• Task instructions:
According to the gold market report, what was the price of spot gold per ounce by 1136 GMT?

--- Document section Enclosed Below ---

Gold set for second weekly jump on Fed rate outlook, Greece
LONDON – Gold was little changed on Friday, on track for a second weekly gain, bolstered by the Federal Reserve’s caution on U.S. interest rate hikes and worries over Greece, but a recovering dollar capped the upside.
Spot gold XAU= was up 0.1 percent at $1,202.40 an ounce by 1136 GMT, after a 1.3 percent gain on Thursday, its biggest daily rise since mid-May. Prices have gained 1.8 percent this week so far, the biggest weekly increase in over a month.
Gold had risen to a three-week high on Thursday, due to a softer dollar after Fed policymakers said a hike would be appropriate only after further improvement in the labour market and greater confidence that inflation would rise.
“Despite this week’s dovish message from the Fed, we are fundamentally closer to a U.S. rate hike,” Danske Bank senior analyst Jens Pedersen said. “The rate move, a stronger dollar and the re-pricing of the U.S. yield curve will limit any upside.”
Non-interest-paying gold has benefited from a record-low interest rates environment following the 2007-2009 credit crisis. Higher rates would increase the opportunity cost of holding the metal.
Gold, typically seen as a good bet in times of financial and economic uncertainty, has barely reacted to the Greek crisis, with demand failing to emerge robustly.
Gold in euro terms XAUEUR=R was trading around 9 percent lower than a near-two-year peak hit in January.
“To some extent Greece has been a support element for gold lately, not because of retail demand kicking in but because of the wider market risk-off sentiment,” Pedersen said.

--- End of Enclosed Document section ---
--- Provided records Enclosed Below ---

Computed values

AgF5K2Rb2 (space group C2/m) was studied in r2SCAN (remark: without LO-TO splitting), where its top optical phonon equals 262 cm⁻¹.

LaGe5 (space group Immm) was studied in HSE06 (remark: without LO-TO splitting), where its top optical phonon equals 220 cm⁻¹.

AlAsSeSi (space group P3m1) (uniaxial [11-20] strain of -1%) was studied in PET-MAD-S 1.6+D3(BJ) (machine-learned potential) (remark: without LO-TO splitting), where its top optical phonon equals 494 cm⁻¹.

Within PBEsol, Ge2IrPt (space group Pmc21) (remark: without LO-TO splitting) is found to have a top optical phonon of 269 cm⁻¹.

CsCu4P3 (space group R-3m) was studied in MACE-MPA-0 (machine-learned potential) (remark: without LO-TO splitting), where its top optical phonon equals 303 cm⁻¹.

Mg2SnGeN4 (space group I-4) was studied in r2SCAN (remark: without LO-TO splitting), where its top optical phonon equals 711 cm⁻¹.

Within HSE06, Cu2SnS3 (dicopper tin trisulfide) (space group Imm2) (at a pressure of 12 GPa) (remark: without LO-TO splitting) is found to have a top optical phonon of 424 cm⁻¹.

Within PET-OMAD-S (machine-learned potential), Ge2STe (space group I-42d) (remark: without LO-TO splitting) is found to have a top optical phonon of 197 cm⁻¹.

IrSnSe4 (space group C2/m) (+1.6% biaxial strain in the (100) plane) was studied in rVV10 (remark: without LO-TO splitting), where its top optical phonon equals 196 cm⁻¹.

B19 PtTi (+2% biaxial strain parallel to (001)) was studied in PBEsol (remark: without LO-TO splitting), where its top optical phonon equals 237 cm⁻¹.

γ-indium monoselenide (applied [1-100]–[0001] shear of +3%) was studied in r2SCAN+D3(BJ) (remark: without LO-TO splitting), where its top optical phonon equals 228 cm⁻¹. Measurements on unstrained InSe (gamma (layered), R3m) find a highest zone-centre phonon of 227 cm⁻¹ (Raman).

HgS4SeZn4 (space group R3m) was studied in PET-OMAD-S (machine-learned potential) (remark: without LO-TO splitting), where its top optical phonon equals 332 cm⁻¹.

Nb2Ta2Zr (space group C2/m) was studied in r2SCAN (remark: without LO-TO splitting), where its top optical phonon equals 153 cm⁻¹.

Within r2SCAN, NaAlSe2 (space group C2/c) (+1.6% biaxial strain in the (001) plane) (remark: without LO-TO splitting) is found to have a top optical phonon of 425 cm⁻¹.

Within PET-OMat-S (machine-learned potential), CdSbScTe (space group R3m) (remark: without LO-TO splitting) is found to have a top optical phonon of 218 cm⁻¹.

Within PBEsol, CHf3N3Nb (space group Pmmm) (remark: without LO-TO splitting) is found to have a top optical phonon of 629 cm⁻¹.

CdLi2SSeSnTe2 (space group Cm) was studied in PET-MAD-S 1.6 (machine-learned potential) (remark: without LO-TO splitting), where its top optical phonon equals 375 cm⁻¹.

Ca2ZrTiO6 (space group C2/m) (on the lattice of Sr2ZrTiO6) was studied in r2SCAN (remark: without LO-TO splitting), where its top optical phonon equals 749 cm⁻¹.

Within rev-vdW-DF2, Nb3Te2 (space group I4/mmm) (+2% biaxial strain parallel to (001)) (remark: without LO-TO splitting) is found to have a top optical phonon of 257 cm⁻¹.

Al3Ga4N7 (space group R3m) was studied in r2SCAN (remark: without LO-TO splitting), where its top optical phonon equals 838 cm⁻¹.

Within PBEsol, As2BaSb (space group C2/m) (remark: without LO-TO splitting) is found to have a top optical phonon of 228 cm⁻¹.

NaRbSe (space group P4/nmm) was studied in vdW-DF-cx (remark: without LO-TO splitting), where its top optical phonon equals 194 cm⁻¹.

Ag4CaPd2 (space group I4/mmm) was studied in SOGGA (remark: without LO-TO splitting), where its top optical phonon equals 234 cm⁻¹.

Within r2SCAN, O8SiSn2Zr (space group Cmm2) (remark: without LO-TO splitting) is found to have a top optical phonon of 818 cm⁻¹.

Cu2ZnSnS4 (space group I-42m) was studied in PBEsol (remark: without LO-TO splitting), where its top optical phonon equals 343 cm⁻¹. Experiment gives Cu2ZnSnS4 (I-4) a highest zone-centre phonon of 352 cm⁻¹ (single crystal, polarised Raman scattering).

La2AgAl7 (space group P4mm) was studied in HSE06 (remark: without LO-TO splitting), where its top optical phonon equals 396 cm⁻¹.

SbSc2Se (space group P4/mmm) (lattice parameters set to In2SbSe values) was studied in HSE06 (remark: without LO-TO splitting), where its top optical phonon equals 201 cm⁻¹.

4H-silicon carbide (applied [0001]–[1-100] shear of +4.5%) was studied in PET-OMat-S (machine-learned potential) (remark: without LO-TO splitting), where its top optical phonon equals 901 cm⁻¹. When unstrained SiC (3-layer polytype, F-43m) is measured, the highest zone-centre phonon is 795 cm⁻¹ (Raman).

HfIrRhNi (space group Pmmm) was studied in SevenNet-l3i5 (machine-learned potential) (remark: without LO-TO splitting), where its top optical phonon equals 233 cm⁻¹.

Within PBEsol, InIr4Y (space group F-43m) (remark: without LO-TO splitting) is found to have a top optical phonon of 246 cm⁻¹.

Within r2SCAN, alpha-silver gallium oxide (applied [11-20]–[0001] shear of +1.5%) (remark: without LO-TO splitting) is found to have a top optical phonon of 670 cm⁻¹. Experiment gives unstrained AgGaO2 (3-layer polytype, R-3m) a highest zone-centre phonon of 674 cm⁻¹ (powder, Raman).

Ge2SbTl (space group I-42d) was studied in PBEsol (remark: without LO-TO splitting), where its top optical phonon equals 201 cm⁻¹.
HSE06 gives a neutral S vacancy (site 3 of 5) in Mg2Zn4S5Se (Cm) (36-atom cell, from the pure elements) (remark: doubtful: it includes the strain energy of another functional's geometry) a formation energy E_f of 3.91 eV. HSE06 gives a neutral vacant O site (Va_O) (site 3 of 5) in Lu2Si2O7 (P21/m) (44-atom cell, chemical potentials of the pure elements) a formation energy E_f of 5.73 eV. SevenNet-0 (machine-learned potential) gives a neutral vacant Zn site (Va_Zn) (site 1 of 2) in ordered Cd0.25Zn0.75O (R-3m) (32-atom cell, chemical potentials of the pure elements) a formation energy E_f of 3.89 eV. HSE06 predicts that a neutral vacant Zn site (Va_Zn) in IrZnGa (P-62m) (27-atom cell, chemical potentials of the pure elements) (remark: doubtful: it includes the strain energy of another functional's geometry) has a formation energy E_f of 1.75 eV. r2SCAN predicts that neutral antisite Si on the Te sublattice (Si_Te) (site 2 of 2) in Y6SiTe3S2 (C2/m) (36-atom cell, chemical potentials of the pure elements) has a formation energy E_f of 1.55 eV. LDA gives a neutral vacant Ge site (Va_Ge) (7-fold site) in Ru3Ge7 (Im-3m) (Ge-rich limit, 40-atom supercell) (remark: doubtful: it includes the strain energy of another functional's geometry) a formation energy E_f of 2.63 eV. r2SCAN predicts that a neutral Ru vacancy in CaRuB (P4/nmm) (24-atom cell, from the pure elements) has a formation energy E_f of 2.83 eV. HSE06 predicts that a neutral vacant Fe site (Va_Fe) in FeGaAl (I4mm) (27-atom cell, chemical potentials of the pure elements) (remark: doubtful: it includes the strain energy of another functional's geometry) has a formation energy E_f of 1.05 eV. MACE-MPA-0 (machine-learned potential) gives a neutral vacant Cu site (Va_Cu) (5-fold site) in La2PdCu3Ge4 (P-4m2) (30-atom cell, chemical potentials of the pure elements) a formation energy E_f of 0.68 eV. r2SCAN gives neutral Cu at an interstitial site (Cu_i) in Ge2Si5C5Sn2 (R3m) (42-atom cell, chemical potentials of the pure elements) a formation energy E_f of 1.92 eV. PBEsol gives a neutral vacant Rh site (Va_Rh) (5-fold site) in Sr2Rh3PtGa4 (P-4m2) (30-atom cell, chemical potentials of the pure elements) a formation energy E_f of 1.43 eV. r2SCAN gives neutral antisite Au on the Ta sublattice (Au_Ta) (site 1 of 2) in Ta4AuC2P (P-6m2) (32-atom cell, chemical potentials of the pure elements) a formation energy E_f of 5.49 eV. PET-OMAD-S (machine-learned potential) predicts that neutral antisite Sc on the Ir sublattice (Sc_Ir) (site 3 of 3) in Sc6Ir5Pt (Cmmm) (36-atom cell, chemical potentials of the pure elements) has a formation energy E_f of 2.09 eV. HSE06 gives a neutral vacant Al site (Va_Al) (site 6 of 6) in InAl6Sb7 (R3m) (42-atom cell, chemical potentials of the pure elements) (remark: doubtful: it includes the strain energy of another functional's geometry) a formation energy E_f of 3.50 eV. r2SCAN gives a neutral vacant In site (Va_In) in Ni9InSn2 (P4/mmm) (48-atom cell, chemical potentials of the pure elements) a formation energy E_f of 2.71 eV. r2SCAN gives a neutral vacant Ru site (Va_Ru) in RuCo2CuAl4 (P4/mmm) (32-atom cell, chemical potentials of the pure elements) a formation energy E_f of 2.14 eV. LDA predicts that a neutral vacant Cs site (Va_Cs) in CsIrS2 (P63/mmc) (32-atom cell, chemical potentials of the pure elements) (remark: doubtful: it includes the strain energy of another functional's geometry) has a formation energy E_f of 2.09 eV. PET-OMat-S (machine-learned potential) predicts that a neutral vacant As site (Va_As) (site 1 of 2) in GaAl2N2As (P3m1) (48-atom cell, chemical potentials of the pure elements) has a formation energy E_f of -1.00 eV. LDA gives a neutral Al-on-Au antisite (next to 4 Al, 6 Au, 3 Mg and 1 Sc) in MgScAu4Al2 (R-3m) (32-atom cell, from the pure elements) (remark: doubtful: it includes the strain energy of another functional's geometry) a formation energy E_f of 0.73 eV. r2SCAN predicts that neutral antisite Ca on the Ga sublattice (Ca_Ga) in CaV2Ga4 (I4/mmm) (28-atom cell, chemical potentials of the pure elements) has a formation energy E_f of 3.23 eV. PBEsol gives a neutral vacant Sn site (Va_Sn) in La5Ag2Sn (I4/mcm) (32-atom cell, chemical potentials of the pure elements) a formation energy E_f of 2.87 eV. PBEsol predicts that a neutral native Cl interstitial (Cl_i) in Rb2NaIrCl6 (I4/m) (30-atom cell, chemical potentials of the pure elements) has a formation energy E_f of 0.96 eV. r2SCAN gives neutral antisite Hg on the Se sublattice (Hg_Se) in HgZn2SSe2 (I-4m2) (30-atom cell, chemical potentials of the pure elements) a formation energy E_f of 2.40 eV. SOGGA11 predicts that a neutral native Cu interstitial (Cu_i) in BaCu2O3 (Cmmm) (36-atom cell, chemical potentials of the pure elements) (remark: doubtful: it includes the strain energy of another functional's geometry) has a formation energy E_f of 1.12 eV.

--- End of Enclosed Provided records ---

• Your response:
$1,202.40